Brief –
Check three statements against the passage on disabled PCI memory space. For each, reply yes or no depending on whether it agrees with the passage, and quote the deciding words exactly. (a) On PCI express, accessing the disabled memory space of a device would typically result in a master abort response. (b) Readers of the memory region can access it in parallel. (c) The MSI-X vector table resides in MMIO space of the device.

Given passage –
Accessing the disabled memory space of a PCI device would typically
result in a master abort response on conventional PCI, or an
unsupported request on PCI express.  The user would generally see
these as a -1 response for the read return data and the write would be
silently discarded, possibly with an uncorrected, non-fatal AER error
triggered on the host.  Some systems however take it upon themselves
to bring down the entire system when they see something that might
indicate a loss of data, such as this discarded write to a disabled
memory space.

To avoid this, we want to try to block the user from accessing memory
spaces while they're disabled.  We start with a semaphore around the
memory enable bit, where writers modify the memory enable state and
must be serialized, while readers make use of the memory region and
can access in parallel.  Writers include both direct manipulation via
the command register, as well as any reset path where the internal
mechanics of the reset may both explicitly and implicitly disable
memory access, and manipulation of the MSI-X configuration, where the
MSI-X vector table resides in MMIO space of the device.  Readers
include the read and write file ops to access the vfio device fd
offsets as well as memory mapped access.  In the latter case, we make
use of our new vma list support to zap, or invalidate, those memory
mappings in order to force them to be faulted back in on access.

Records shown –

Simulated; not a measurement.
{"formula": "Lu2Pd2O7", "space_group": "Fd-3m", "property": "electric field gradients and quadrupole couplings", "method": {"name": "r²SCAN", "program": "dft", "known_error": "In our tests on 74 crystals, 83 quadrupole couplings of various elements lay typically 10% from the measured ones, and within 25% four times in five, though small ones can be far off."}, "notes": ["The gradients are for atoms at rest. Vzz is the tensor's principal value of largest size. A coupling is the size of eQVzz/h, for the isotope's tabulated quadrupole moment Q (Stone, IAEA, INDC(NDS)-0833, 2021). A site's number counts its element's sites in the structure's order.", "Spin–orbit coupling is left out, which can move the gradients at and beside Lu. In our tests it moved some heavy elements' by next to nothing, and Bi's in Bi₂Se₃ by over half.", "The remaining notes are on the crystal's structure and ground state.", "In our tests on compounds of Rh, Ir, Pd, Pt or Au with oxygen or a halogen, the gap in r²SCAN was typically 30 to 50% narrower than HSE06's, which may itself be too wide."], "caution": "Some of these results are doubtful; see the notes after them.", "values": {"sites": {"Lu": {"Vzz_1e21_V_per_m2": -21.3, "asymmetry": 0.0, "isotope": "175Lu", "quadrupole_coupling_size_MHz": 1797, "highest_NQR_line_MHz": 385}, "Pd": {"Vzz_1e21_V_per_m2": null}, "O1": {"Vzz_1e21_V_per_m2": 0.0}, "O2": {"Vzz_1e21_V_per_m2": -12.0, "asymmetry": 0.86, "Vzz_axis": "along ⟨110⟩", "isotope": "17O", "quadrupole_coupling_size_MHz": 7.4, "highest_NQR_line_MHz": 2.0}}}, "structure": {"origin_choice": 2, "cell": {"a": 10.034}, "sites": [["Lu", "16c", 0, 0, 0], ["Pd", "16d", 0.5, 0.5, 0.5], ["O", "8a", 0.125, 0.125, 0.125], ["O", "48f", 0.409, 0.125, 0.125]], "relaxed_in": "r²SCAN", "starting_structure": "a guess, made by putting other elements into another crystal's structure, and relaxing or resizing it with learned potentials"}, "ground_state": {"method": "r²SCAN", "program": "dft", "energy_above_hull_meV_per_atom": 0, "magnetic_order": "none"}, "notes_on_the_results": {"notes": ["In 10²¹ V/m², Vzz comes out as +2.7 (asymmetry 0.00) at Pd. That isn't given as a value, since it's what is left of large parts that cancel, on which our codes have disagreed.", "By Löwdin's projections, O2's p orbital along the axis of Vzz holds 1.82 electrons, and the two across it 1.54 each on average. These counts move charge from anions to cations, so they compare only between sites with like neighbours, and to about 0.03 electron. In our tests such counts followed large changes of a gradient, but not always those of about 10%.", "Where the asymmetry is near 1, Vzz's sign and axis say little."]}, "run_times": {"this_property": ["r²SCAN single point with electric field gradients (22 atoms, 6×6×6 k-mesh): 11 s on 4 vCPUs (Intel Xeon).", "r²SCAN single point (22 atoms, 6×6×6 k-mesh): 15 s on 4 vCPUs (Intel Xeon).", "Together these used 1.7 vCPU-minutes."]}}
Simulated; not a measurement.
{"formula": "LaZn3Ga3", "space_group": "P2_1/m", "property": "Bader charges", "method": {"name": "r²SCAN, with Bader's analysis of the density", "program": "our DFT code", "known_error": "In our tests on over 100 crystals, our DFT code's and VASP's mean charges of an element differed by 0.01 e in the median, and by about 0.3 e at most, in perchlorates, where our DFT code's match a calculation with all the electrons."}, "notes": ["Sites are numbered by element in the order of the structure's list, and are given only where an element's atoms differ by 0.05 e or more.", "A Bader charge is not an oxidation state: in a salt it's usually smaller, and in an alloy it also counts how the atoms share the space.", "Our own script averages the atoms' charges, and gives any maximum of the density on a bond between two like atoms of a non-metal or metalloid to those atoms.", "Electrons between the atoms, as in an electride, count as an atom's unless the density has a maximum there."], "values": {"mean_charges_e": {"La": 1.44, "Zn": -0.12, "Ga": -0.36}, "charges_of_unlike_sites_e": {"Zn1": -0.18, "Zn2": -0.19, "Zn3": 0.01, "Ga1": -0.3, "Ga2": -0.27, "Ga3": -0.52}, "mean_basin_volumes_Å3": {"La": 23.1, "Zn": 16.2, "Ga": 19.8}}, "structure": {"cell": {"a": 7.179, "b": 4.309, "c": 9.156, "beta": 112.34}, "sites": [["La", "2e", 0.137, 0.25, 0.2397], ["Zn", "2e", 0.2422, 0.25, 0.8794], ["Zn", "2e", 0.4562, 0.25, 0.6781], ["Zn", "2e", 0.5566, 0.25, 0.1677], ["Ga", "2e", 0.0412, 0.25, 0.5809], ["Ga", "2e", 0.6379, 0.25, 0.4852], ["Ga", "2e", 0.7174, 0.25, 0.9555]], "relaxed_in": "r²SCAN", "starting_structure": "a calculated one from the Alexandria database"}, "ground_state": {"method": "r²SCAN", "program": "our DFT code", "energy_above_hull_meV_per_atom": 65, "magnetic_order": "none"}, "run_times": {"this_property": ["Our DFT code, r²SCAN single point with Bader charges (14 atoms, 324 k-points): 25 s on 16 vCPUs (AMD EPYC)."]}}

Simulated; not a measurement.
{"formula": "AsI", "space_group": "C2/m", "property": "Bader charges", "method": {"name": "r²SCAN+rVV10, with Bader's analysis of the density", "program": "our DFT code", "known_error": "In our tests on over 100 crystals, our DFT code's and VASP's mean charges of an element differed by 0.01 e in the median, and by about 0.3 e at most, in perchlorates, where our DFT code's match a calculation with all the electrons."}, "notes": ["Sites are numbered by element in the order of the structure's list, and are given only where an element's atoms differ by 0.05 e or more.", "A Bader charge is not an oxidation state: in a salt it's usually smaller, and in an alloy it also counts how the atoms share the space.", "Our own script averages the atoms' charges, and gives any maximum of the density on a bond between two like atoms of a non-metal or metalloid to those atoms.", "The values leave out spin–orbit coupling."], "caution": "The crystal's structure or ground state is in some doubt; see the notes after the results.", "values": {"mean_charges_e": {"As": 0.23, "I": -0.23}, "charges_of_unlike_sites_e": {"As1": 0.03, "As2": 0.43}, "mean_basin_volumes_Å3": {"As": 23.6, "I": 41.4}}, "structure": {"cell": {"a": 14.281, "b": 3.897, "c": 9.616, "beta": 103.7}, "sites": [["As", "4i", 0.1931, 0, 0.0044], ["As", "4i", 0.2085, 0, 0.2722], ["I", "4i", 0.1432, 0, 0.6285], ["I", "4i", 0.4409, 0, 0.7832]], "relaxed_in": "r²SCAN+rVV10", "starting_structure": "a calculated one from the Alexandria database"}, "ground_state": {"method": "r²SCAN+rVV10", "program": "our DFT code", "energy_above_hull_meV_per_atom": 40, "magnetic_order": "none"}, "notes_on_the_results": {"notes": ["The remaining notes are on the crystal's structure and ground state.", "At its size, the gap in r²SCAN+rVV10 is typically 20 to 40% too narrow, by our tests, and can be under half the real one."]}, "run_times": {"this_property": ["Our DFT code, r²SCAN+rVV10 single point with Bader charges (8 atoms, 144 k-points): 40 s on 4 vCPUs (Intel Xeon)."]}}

Written response –
(a) No: "a master abort response on conventional PCI, or an unsupported request on PCI express"
(b) Yes: "readers make use of the memory region and can access in parallel"
(c) Yes: "the MSI-X vector table resides in MMIO space of the device"